I strongly disagree that input should be restricted to the legal citizens of states (in fact, I’m already uneasy with the passive formulation; restricted by whom?). However, I do equally strongly believe that citizen (members of a community, if you wish, but I prefer citizens and its stronger connotation of participation in the civic life to avoid obvious counterexamples like children or long time tourists) of democratic polities (of which states are a very special particular case, and I oppose your move of reformulating one in the another) should get some input, just like migrants should (in my view) get some input. In other words, I believe that citizens may advance their interests (put for some input), even in ways that you and I may consider at the expense of the global poor, just like immigrants may advance their interests (put for some input) in ways that may be at the expense of other citizens etc. That’s my understanding of what a global democracy should be.

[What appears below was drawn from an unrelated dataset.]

{"compound": "Si(111) with a full layer of Cl, one on each top Si atom", "system": "etch step (*Si)SiCl3 + *Si-Cl → *Si-*Si + SiCl4(g), where the two that stay were already bonded before the step (SiCl4 leaving, with a neighbour's Cl; once the site has reacted with 2 HCl), 1.15 nm² supercell", "method": "r2SCAN+rVV10", "remark": "this method missed its lab check on barriers; includes the strain of a crowded layer", "ΔE‡ [eV]": 0.43, "reverse reaction barrier with the products still adsorbed [eV]": 0.97}
{"compound": "amorphous SiO2 substrate (OH density 4.1/nm²) after the tetrakis(dimethylamino)molybdenum precursor chemisorbs on O-H* and loses one ligand as dimethylamine to leave O-Mo(NMe2)3*", "system": "reaction Mo(NMe2)3* + H2 → MoH(NMe2)2* + HNMe2, surface cell area 1.45 nm²", "method": "ωB97M-V//r2SCAN+rVV10", "remark": "not checked against measurements; a structure isn't fully relaxed; one patch of a glass that a learned potential made; the adsorbed molecule has a nearly broken bond; the slab has a lower form", "activation energy Ea referenced to the adsorbed state [eV]": 0.79}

But your formulation seems to dispute that.

14

F. Foundling 09.02.17 at 4:38 pm

@11

>why (and the extent to which) the interests of the domestic poor should come before those of the global poor.

The domestic poor are the ones who have the right to decide what to do with their ‘domicile’. Otherwise, I wonder why I shouldn’t immediately appropriate Chris Bertram’s car or house or anything else that he acquires at any time and why his interests should come before mine in this respect. To be motivated to maintain and improve your home(land) – or car – you need to know that you will be the one who benefits from it and can dispose of the fruits of that labour (something the authors have been getting at). Yes, socialism goes beyond this, but the globe is not a socialist society; the only alternative on offer is convenient, covertly restricted chaos or ‘managed anarchy’ under capitalism (with cheap labour for the elite and a race to the bottom for everyone else). And of course, this principle applies to any country, even to the ‘evil white racist colonialist ones’; you can’t just temporarily and locally suspend general principles like democracy and popular sovereignty – or, for that matter, equality before the law, free speech and rational discourse, as other branches of the current ‘new left’ have been demanding more or less openly – for a few centuries (or millennia?) until all possible historical evils have been expiated. These features are not some sort of luxuries and obstacles to the elimination of historical evils, they are the only alternative and antidote to them, a means as well as an end. To the extent that they have coexisted with said evils, it has been because they haven’t been sufficiently extended, not because they are worthless.

>given that restrictionism makes the global poor worse off than they otherwise would be

Once a welfare state is destroyed, there will be no welfare for the global poor either. What makes rich states good places to live is democracy (political and social), not capitalism, contrary to the assumptions of neoliberalism. When an influx of global poor causes the gradual destruction of democracy (political and social), the result will be that everyone’s living standards, incluing those of the immigrants, will gradually sink back to the ones in their home countries.

> that input should be restricted to the legal citizens of states … is a very problematic view in the context of migration, because of the subjection of many non-citizens to the law.

Guests are subjects to the law of the hosts, and by entering they agree to obey whatever laws are in place; obeying these laws doesn’t mean they aren’t guests. If they are there for too long, resulting in permanent inequality, the solution is to make them citizens, too, not to destroy citizenship itself by excluding from it the right to control one’s own territory. You can’t even speak of a free decision-making subject if the subject isn’t allowed to control how much and in what ways its own internal state and identity is changed from the outside – that would be like having the freedom to do whatever you want, except that anyone else that comes along also has the freedom to chemically or surgically alter your brain and mind at any time, so that it is unclear in what sense you even *are* you in the next minute.